You have to have some technical basis for what is enough. RBI's capital is the fourth highest in the world. What are they talking about?

 

They can do with a little less?

 

Much less.

 

But then you are giving that well-preserved capital to a government that is spendthrift?

 

That is why it should only be used for three or four purposes that I mentioned. But no RBI can shut the door for a discussion with the government on reserves. That is why the committee. They should discuss. And if they are right, they will be proved right.

 

Now we have opened the doors under Shaktikanta Das. Is RBI changing directionally?

 

We will have to judge them by what actions they take. If they relax the PCA norms, open the spigot with NBFC, then God alone knows...

 

But tell me is India still in that “sweet spot” which you referred to in your first economic survey or we have lost on that count?

 

We are still doing 6.5%-7% which is not bad given the global slowdown but could have done much better. The financial sector reforms. And then, we find it difficult to give a bigger role to the private sector. For example, Air India privatisation has been delayed. Of course, we have done some good things. GST was an amazing reform. IBC that the government brought in has at least created a framework for the banking problems to be solved.

 

But the number of cases that we have on the financial side, do you think that the IBC alone could deal with all those?

 

I think we need to get into that discussion now.
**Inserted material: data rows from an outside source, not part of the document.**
Calculated properties

1. Al(C2H5)F* → Al(C2H5)* + F* on Al/Rh-terminated RhAl(110): optB88-vdW//rev-vdW-DF2 (remark: the same calculation in rev-vdW-DF2 missed its lab check) energy barrier for the surface reaction from the adsorbed initial state 0.76 eV
2. Os2Al3 (space group No. 139), interstitial oxygen: r2SCAN relaxation volume V_rel calculated with a supercell of 245 lattice sites 10.6 Å3, minimum interatomic distance between the defect atom and Al 1.73 Å, QTAIM charge of the O defect atom -1.73 e
3. gaseous SrCl2⁺, doublet, cation of: strontium dichloride: ωB97X-D3(BJ) Sr partial atomic charge (Hirshfeld) 1.22 e, per-atom Cl Hirshfeld charge -0.11 e, Sr Hirshfeld spin population 0.01, Hirshfeld ρs per Cl atom 0.50
4. Cl-passivated Si(001)-(2×1) with rebonded SB step edges, reaction SiH4(g) + Cl* → H* + SiH3Cl(g) (exchange with a surface group; the two bonds swap partners) at a surface Si atom that is rebonded to a step, 4.73 nm² slab cell: transition-state theory on HSE06-D3(BJ)//r²SCAN+rVV10 (remark: not checked against measurements) decadic logarithm of the rate per available site in 1/s, from the gas phase over the barrier, at 1 Torr and 400 °C -7.2, decadic logarithm of the rate per available site in 1/s, from the gas phase over the barrier, at 1 Torr and 600 °C -4.7, decadic logarithm of the rate per available site in 1/s, from the gas phase over the barrier, at 1 Torr and 800 °C -3.2, decadic logarithm of the rate per available site in 1/s, from the gas phase over the barrier, at 1 Torr and 1000 °C -2.1, log10 of the surface reaction rate constant in s⁻¹, starting from the adsorbed state, at 400 °C 0.0, log10 of the surface reaction rate constant in s⁻¹, starting from the adsorbed state, at 600 °C 2.7
5. amorphous phase of In-Ga-Zn-O with 2:2:1 cation stoichiometry, In atom (bonded to 5 O; 2.83 Å from the defect) at interstitial H (charge +1; as a hydroxyl; nearest metals Ga at 2.2 Å, Ga at 2.5 Å, Ga at 2.7 Å, In at 2.8 Å and Ga at 3.3 Å): r2SCAN (remark: not checked against measurements; a learned potential made the glass; without the cell's charged background, about 0.2 eV higher per unit of positive charge; with the core hole its sign may differ) initial-state In 1s binding energy relative to the average for indium in the defect-free film -0.21 eV, defect-induced initial-state shift in the In 1s binding energy of the same atom 0.18 eV
6. gas-phase reaction GeHI3 → GeHI2 + I: ωB97M-V//PBE0-D3(BJ) bond-breaking enthalpy at 298 K 229.7 kJ/mol, reaction free energy at 298 K and 1 bar 186 kJ/mol, reaction free energy at 500 K and 1 bar 155 kJ/mol, reaction free energy at 700 K and 1 bar 124 kJ/mol
7. β-Ga2O3, phosphorus atom occupying an oxygen lattice site, charge +2, spin 1/2, on the O site with 3 Ga at a mean 1.91 Å, about C1 symmetry, nucleus: Ga with 3 O at 1.80 to 1.85 Å and 1 P at 2.24 Å, 2.24 Å from the atom with the most spin: r²SCAN on HSE06 geometries (remark: this charge is never the stable one) nuclear quadrupole coupling constant (NQCC) of gallium-69 16.0 MHz, spin density integrated over the atom's Voronoi cell 0.007 electrons
8. a free-standing (011) film of 8 cation layers cut from polar orthorhombic (Pca21) Hf0.5Zr0.5O2, polar axis c, Hf and Zr in alternate planes, with 2 H2O taken up on each face per 37 Å² cell: r²SCAN+rVV10 (remark: not checked against measurements; it may have no barrier to the lower form; only metastable) cation interlayer distance d_7,8, counted from the positive polar face 1.628 Å
9. pair of neutral La and Hg atoms in vacuum, putative electronic ground state: scalar-relativistic r²SCAN energy of the highest occupied orbital at an internuclear distance of 2.6 Å -3.34 eV, energy of the highest occupied orbital at an internuclear distance of 2.8 Å -3.37 eV, energy of the highest occupied orbital at an internuclear distance of 3 Å -3.40 eV
10. reaction RhS2(g) + e⁻ → RhS⁻(g) + S(g): ωB97M-V//ωB97X-D3(BJ) (remark: not checked against measurements; a ground state's spin is unsure; a species has a lower, rearranged form) thermochemical reaction threshold ΔE(0 K) 1.25 eV
11. organosilicate glass (SiCOH) with one methyl group to three Si (modelled as Si30C10O55H30), reaction Si-CH3 + H2 → Si-H + CH4 of one molecule with one Si-CH3 bond, at one 1.84 Å bond picked as typical, with the attacked Si bonded to 3 O and 1 C, and the leaving C to 3 H and 1 Si at angles of 111°, 111° and 111° to the bond: r²SCAN on r²SCAN+rVV10 geometries (remark: not checked against measurements; the glass is a bond-switching model) E(pre-reaction complex) − E(empty glass) − E(free molecule) 0.03 eV
12. gas-phase ligand exchange between CoCl2 and AlH3 to form CoHCl and AlH2Cl: collision-limit rate theory on r²SCAN-D4//ωB97X-D3(BJ) (remark: not checked against measurements; no saddle was found, and the real rate may be far lower; the pair may be trapped as a complex) log10 k∞ at 100 °C (upper limit, k∞ in cm³ molecule⁻¹ s⁻¹) -9.4, log10 k∞ at 200 °C (upper limit, k∞ in cm³ molecule⁻¹ s⁻¹) -9.3, log10 k∞ at 300 °C (upper limit, k∞ in cm³ molecule⁻¹ s⁻¹) -9.3, log10 k∞ at 400 °C (upper limit, k∞ in cm³ molecule⁻¹ s⁻¹) -9.3
13. pair of neutral Ar and Fe atoms in vacuum, lowest potential curve found, separated-atom asymptote set to zero: scalar-relativistic MP2 (remark: not checked against measurements; less sure, as one determinant describes the pair poorly) interatomic potential energy U(r) at r = 1.5 Å 8.806 eV, interatomic potential energy U(r) at r = 2.2 Å 1.144 eV
14. amorphous SiO2 with 4.1 OH per nm², N atom (bonded to 2 C and Zr, and to Si of the surface) of intact adsorbed Zr(NMe2)4, coverage 0.69 per nm²: HSE06 ΔSCF on r²SCAN+rVV10 geometries (remark: not checked against measurements; one small patch, and a learned potential made the glass; the surface is metastable, as it has a lower form; at best metastable, as a reacted form is lower) N 1s CLS (reference: N coordinated to 2 C and 1 Zr in a free Zr(NMe2)4 molecule) 0.95 eV
15. 3C-SiC (space group F-43m), vacancy of Si next to interstitial H, 3C polytype, charge 0, spin 3/2, about C3v symmetry, nucleus: C with 4 Si at 1.88 to 1.89 Å, 2.91 Å from the atom with the most spin, mean of 6 alike: r²SCAN on HSE06 geometries (remark: a state with opposed spins is lower; not HSE06's ground state) spin density integrated over the atom's Voronoi cell 0.044 electrons
16. S substituting for Ti at the coincidence interface of C54 TiSi2(001) with Si-terminated 3C-SiC(111), substituting on the most compressed Ti site, one solute atom per 0.59 nm², matched at 3:7 surface cells, rotated by 10.7°, SiC strained by 1.6% and 1%, with a the shortest axis and c the longest: r2SCAN (remark: not checked against measurements; an idealized interface, with no sites tried inside the SiC; the solute relaxes over 1 Å off that site) ΔE_seg from a substitutional site in bulk TiSi2 (negative = attractive) -0.71 eV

Will the IBC be able to handle all that. Because it is getting overloaded. There are delays and also with the power sector, we are still not sure if the IBC is a proper framework for the power sector. So I think that is the discussion we should have going forward.

 

In that case, Do you support out of court settlement for certain cases that can expedite some cases?

 

Yes, of course, we do need more and more out of court settlements along with IBC.

 

Does the present state of economy give you a sense of disappointment, especially what has been going on after you left?

 

I do not want to give any judgement but certainly, India needs to do more on export, manufacturing and agriculture.

 

Exports, we are still where we were in 2014. $26 billion. What about labour-intensive exports. Almost all have moved into negative territory?

 

Certainly, after demonetisation and GST, there has been some impact on exports but I think now that (demonetisation and GST) is behind us.

 

Not behind us. Small businesses have been complaining that they have not got over demonetisation and GST.

 

Yes. They did affect small business. Now, has enough been done to overcome that? I do not know. Certainly, in the case of GST, many of the procedures were simplified and maybe more needs to be done. Maybe we need to find ways to giving them access to credit but without it being the old state banks pushing credit to SMEs. We have to find better ways to give them credit.

 

What about petrol and diesel in GST. You have not said anything in your book

 

Petrol and diesel need to come under GST. But that will leave a big impact on the Centre and the state revenues. I hope when the next government comes, the oil prices remain where they are today and the revenue position is better, they should bring it under GST.

 

You were in the government when oil prices went up and there was a demand that the two fuels be brought under GST to reduce their impact on the common man. Did you tell Finance Minister Arun Jaitley to bring them in?

 

I think this thought process was there but you have to see the revenue implications.